Opinion: Daley Discredits Pension System

Do you know who should be angry about the Chicago Tribune stories describing how former Mayor Richard M. Daley and his City Council weaseled their way to receiving pensions that far exceed their contributions?

Teachers, nurses, librarians, police officers, firefighters and street sweepers. Not because politicians are receiving more money, but because the way they rewrote the laws to enrich themselves discredits the entire public pension system.

According to the Tribune, Daley took advantage of several obscure laws to receive a legislative pension based on his $216,210 salary as mayor, while making payments to the General Assembly Retirement System based on his $17,500 starting salary as a state senator.

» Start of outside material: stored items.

Computed values

Compound  Space group  Case  Method  Remark  Result
dissociation of adsorbed CH$_3$N into adsorbed CH$_2$N and H on Mo/N-terminated β-Mo$_2$N(001)  -  -  optB88-vdW//rev-vdW-DF2  not checked against measurements  reaction energy at infinite separation of the adsorbed species -0.10 eV
pristine monoclinic HfO$_2$(001)  -  F atom (in F5W; bonded to W, and to 2 Hf of the surface) of reacted WF6 (split into F5OW (with O from the slab, on Hf) and F (on Hf)), surface concentration Γ = 0.95 nm⁻²  PBEsol ΔSCF on r²SCAN+rVV10 geometries  its lab check passed, but had no case like this; the surface is metastable, as it has a lower form; other products may be lower  E$_B$(F 1s) (adsorbate-free surface E$_{vac}$ = 0, calibrated to one experimental line) 692.38 eV
titanium disilicide  Cmcm, no. 63  hop of a host Si atom into an adjacent Si vacancy, jump distance 3.13 Å, (Δx, Δy, Δz) = (0.5, -0.19, 0) fractional, start: Si on 4c, d$_{NN}$(Si-Si) = 2.38 Å, end: Si on 4c, d$_{NN}$(Si-Si) = 2.51 Å  PBEsol + a wind-force scattering model  the same calculation in r2SCAN missed its lab check; the scattering model may not suit this case; its sign is often wrong in transition metals  electron-wind coefficient K = Z*$_{wind}$ ρ for current along the jump (negative for a push along the electron flow) -102 micro-ohm cm
amorphous MgSiO3  -  reaction Si-O + H2O → Si-OH + H-O of one molecule with one Si-O bond, at one 1.71 Å bond picked for a low product, with the attacked Si bonded to 4 O, and the leaving O to 2 Si and 1 Mg at angles of 112° and 112° to the bond, at the transition state  r²SCAN+rVV10  a learned potential made the glass; other bonds change too  imaginary wavenumber ν̃‡ with the spectator glass atoms fixed 265 cm-1; distance of the departing oxygen atom from the attacked silicon atom 1.80 Å; Si–O distance (attacked atom to the molecule's O) 2.14 Å; r(O_mol···H_transferred) 1.41 Å; distance between the leaving O and the transferred H 1.06 Å
CH$_3$O/ZrSi$_2$(021) adlayer (Si-terminated substrate, axes c < a < b)  -  A = 0.92 nm²  r²SCAN+rVV10//rev-vdW-DF2  not checked against measurements  average formation energy ΔE$_{form}$ per adsorbed species at 1.1 adsorbates/nm², with gaseous CH$_4$, H$_2$O and H$_2$ as references -0.50 eV; average formation energy ΔE$_{form}$ per adsorbed species at 3.3 adsorbates/nm², with gaseous CH$_4$, H$_2$O and H$_2$ as references -0.36 eV
bare α-Al2O3(0001)  -  C atom (in C2H6N; bonded to 3 H and N; one of 2 alike) of the adsorbed product of the step SiMe2(NMe2)2 → SiMe2(NMe2)* + NMe2*, coverage 0.73 per nm²  r²SCAN ΔSCF on r²SCAN+rVV10 geometries  not checked against measurements; the product may have lower forms  C 1s BE shift referenced to C attached to 3 H and one N in BDMADMS vapor -1.40 eV; initial-state component of the C 1s chemical shift with respect to C with one N and 3 H neighbours in bis(dimethylamino)dimethylsilane vapour -0.60 eV; relaxation part of the C 1s BE shift with respect to C bonded to 3 H and one N in gas-phase BDMADMS -0.80 eV
Me-amd adsorbed on Al-terminated θ-CuAl2(001) precovered with 10.9 Al per nm²  -  1.46 nm² cell, Me-amd: N,N'-dimethylacetamidinate  RPBE//rev-vdW-DF2  the same calculation in rev-vdW-DF2 missed its lab check on clean surfaces  E$_f$ [CH$_4$(g)/NH$_3$(g)/H$_2$(g) reference] 4.11 eV; ΔΔE_ads vs. clean surface (positive = weaker binding) 0.04 eV
W substituting for one Al atom at a depth of 1.1 Å in Al-terminated Al$_3$Ta(110)  -  -  RPBE on rescaled rev-vdW-DF2 geometries  the same calculation in rev-vdW-DF2 missed its lab check on pure metals  substitutional energy of W at the Al site (μ_W and μ_Al from the pure solids) 1.29 eV; segregation energy E$_{seg}$ with respect to the same type of site at a depth of 4.0 Å (negative if this site is favoured) -0.25 eV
Computed values

A Ga atom (bonded to 4 O; 3.04 Å from the defect) at an O vacancy (charge +2; the missing O was bonded to 1 Ga and 2 Zn; nearest metals Zn at 2.3 Å, Ga at 2.3 Å, Ga at 3.0 Å, Zn at 3.2 Å and Ga at 3.8 Å) in InGaZnO4 in a low-density amorphous state at 5.53 g/cm³ was studied in r²SCAN (remark: not checked against measurements; a learned potential made the glass; includes a lasting rearrangement of the glass; without the cell's charged background, about 0.2 eV higher per unit of positive charge; with the core hole its sign may differ), where its ΔEB(Ga 1s, initial state) with respect to the pristine-film Ga average equals -0.07 eV and its Ga 1s binding energy shift in the initial-state approximation, relative to the same atom without the defect equals 0.05 eV.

First-principles data

SOGGA run on Sr2H3Br in P-3m1 finished: theoretical direct band gap = 1.816 eV
HSE run on KAu in Cmcm finished: theoretical direct band gap = 0.315 eV
HSE run on Pb2SnS3 in Imm2 finished: theoretical direct band gap = 0.152 eV
PBEsol0 run on LaYO4 in P1 finished: theoretical direct band gap = 5.567 eV
HSE run on Zn2GeSiN4 in I-42m, -3% strain along [001], no Poisson relaxation finished: theoretical direct band gap = 3.499 eV
HSEsol run on AlB4N5 in Imm2, biaxial ε∥ = +2%, (001) plane finished: theoretical direct band gap = 4.499 eV
MN15-L run on Ba2ZrTiN4 in P4mm, -1.2% biaxial strain in the (001) plane finished: theoretical direct band gap = 1.350 eV
GGA-PBEsol run on Pb5S2Se3 in I4/mmm, +3% biaxial strain in (001), no Poisson relaxation finished: theoretical direct band gap = 0.330 eV
HSE run on chalcopyrite AgAlSe2, pressure: 2 GPa finished: theoretical direct band gap = 2.410 eV [observed: AgAlSe2 (chalcopyrite, I-42d) at ambient pressure: band gap = 2.55 eV]
DD-PBE0 run on BaSrMgAs2 in Cmc21 finished: theoretical direct band gap = 1.775 eV
LDA+U run on La2Hf2O7 in C2/m finished: theoretical direct band gap = 4.093 eV
mTASK run on SrIn2I4 in C2/m finished: theoretical direct band gap = 3.719 eV
HSE run on rock-salt TlBr in Fm-3m finished: theoretical direct band gap = 2.994 eV [observed: TlBr (Pm-3m): smallest direct gap = 3.05 eV (optical)]
LC-ωPBE run on SnGeSi6 in Pm, shear strain of +1.5% between the [100] and [001] directions finished: theoretical direct band gap = 4.895 eV
GGA-PBEsol run on RbNa2CuO2 in Pnnm finished: theoretical direct band gap = 1.566 eV
HSE run on PbSbO2F in P21/m finished: theoretical direct band gap = 3.704 eV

The $183,778 in public pension benefits that Daley now receives is divided up between GARS and the municipal pension fund. Under the state's convoluted reciprocal system, the GARS plan pays the former mayor $117,629 a year, while the municipal pension plan pays him $66,149.

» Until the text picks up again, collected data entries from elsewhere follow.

Ru3Fe on amorphous HfO2 | r2SCAN meta-GGA (remark: a learned potential made the glass; this method failed a lab check: effective work function on HfO₂) | effective workfunction Φ_eff 4.384 eV
crystalline Hf3NbN4/Al2O3 gate stack, interfacial oxygen 4.5 nm⁻² | r2SCAN meta-GGA (remark: a learned potential made the glass; this method failed its lab check) | effective workfunction Φ_eff 4.608 eV
crystalline Tc3Zr/ZrO2 gate stack, interfacial oxygen 7 nm⁻² | r2SCAN meta-GGA (remark: a learned potential made the glass; this method failed its lab check) | effective workfunction Φ_eff 4.065 eV
Ru3Lu on amorphous ZrO2 | r2SCAN meta-GGA (remark: a learned potential made the glass; this method failed a lab check: effective work function on HfO₂) | effective workfunction Φ_eff 4.025 eV
crystalline Zr3TiN4 on amorphous ZrO2 | r2SCAN meta-GGA (remark: a learned potential made the glass; this method failed its lab check) | effective workfunction Φ_eff 3.514 eV
crystalline W3MoC4/HfO2 gate stack, interfacial oxygen 2 nm⁻² | r2SCAN meta-GGA (remark: a learned potential made the glass; this method failed its lab check) | effective workfunction Φ_eff 4.728 eV
largely disordered Zn3W/ZrO2 gate stack, interfacial oxygen 2 nm⁻² | r2SCAN meta-GGA (remark: a learned potential made the glass; this method failed its lab check) | effective workfunction Φ_eff 4.117 eV
largely disordered Ca3Pb/ZrO2 gate stack, interfacial oxygen 2 nm⁻² | r2SCAN meta-GGA (remark: a learned potential made the glass; this method failed its lab check) | effective workfunction Φ_eff 3.527 eV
{"compound": "ordered MgSiAs0.5P1.5", "space_group": "No. 5", "system": "arsenic-site vacancy (V(As))", "method": "r2SCAN with HSE06 band edges", "emission bandwidth at 300 K for electron capture by a center of charge +1 [eV]": 0.33}
{"compound": "MgInAlTe4", "space_group": "I-4", "system": "Cr on Mg's site", "method": "r2SCAN+rVV10 with HSE06 band edges", "PL FWHM (300 K, hole capture, initial charge -1) [eV]": 0.21}
{"compound": "O2Ti-II", "space_group": "No. 60", "system": "carbon substituting for oxygen (C(O))", "method": "r2SCAN with HSE06 band edges", "remark": "further charges may be stable", "PL FWHM (300 K, hole capture, initial charge -2) [eV]": 0.57}
{"compound": "ZnBr2", "space_group": "I41/acd", "system": "interstitial Br", "method": "r2SCAN+rVV10 with HSE06 band edges", "emission bandwidth at 300 K for electron capture by a center of charge 0 [eV]": 0.61}
{"compound": "LiN3", "space_group": "No. 12", "system": "nitrogen-site vacancy (V(N)), 2d site at (0, 0.5, 0.5)", "method": "r2SCAN with HSE06 band edges", "PL FWHM (300 K, hole capture, initial charge 0) [eV]": 1.12}
{"compound": "Li5TlO4", "space_group": "P42/nmc", "system": "Dy on Tl's site", "method": "r2SCAN with HSE06 band edges", "emission bandwidth at 300 K for electron capture by a center of charge +1 [eV]": 0.65}
{"compound": "MgNb2O6", "space_group": "Pbcn", "system": "Al on Mg's site", "method": "r2SCAN with HSE06 band edges", "remark": "further charges may be stable", "PL FWHM (300 K, hole capture, initial charge 0) [eV]": 0.66}
{"compound": "MoO12Se3Y2", "space_group": "No. 2", "system": "nitrogen substituting for oxygen (N(O)), 2i site at (0.08, 0.6, 0.38)", "method": "r2SCAN with HSE06 band edges", "emission bandwidth at 300 K for electron capture by a center of charge 0 [eV]": 0.62}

Yet Daley paid far more in pension contributions to the municipal pension plan than he did to the GARS plan.

After jumping back into the municipal plan from GARS in 1991, Daley contributed 8.5 percent of his pay, the base rate for city workers, for the remainder of his career. That worked out to about $307,000, including interest from investments. The city kicked in another $283,000 with investment returns.

Those amounts were enough to cover the benefits the plan is paying to Daley now. But the former mayor never contributed another penny to GARS, even though that fund pays him more than $117,000 a year.

Today, the GARS pension plan, which taxpayers all over the state pay into, has a funding level of just 21.2 percent and unfunded liabilities of $235 million. Because Daley's shortfall makes up part of that deficit, state taxpayers will end up footing the bill for the pension of Chicago’s longest-serving mayor.

One of the conservative movement’s biggest causes is eliminating pensions and benefits for public employees. They blame bloated public salaries for everything from the decline of Detroit to the insolvency of Illinois. Having destroyed the private-sector union movement, they’re now going after public-sector unions, telling ill-paid workers they should resent generous government benefits.

These unearned pension, distributed to the highest-profile public employees, will only give libertarians and free-market fundamentalists more ammunition in their campaign to starve government. There’s nothing we can do to reduce the mayor’s pension at this point, but we can -- and should -- create a system in which politicians receive the same benefits as their secretaries. Of course, only politicians can make that happen. Having created a system that benefits them, at the expense of their underlings, it’s a lot to expect them to change it.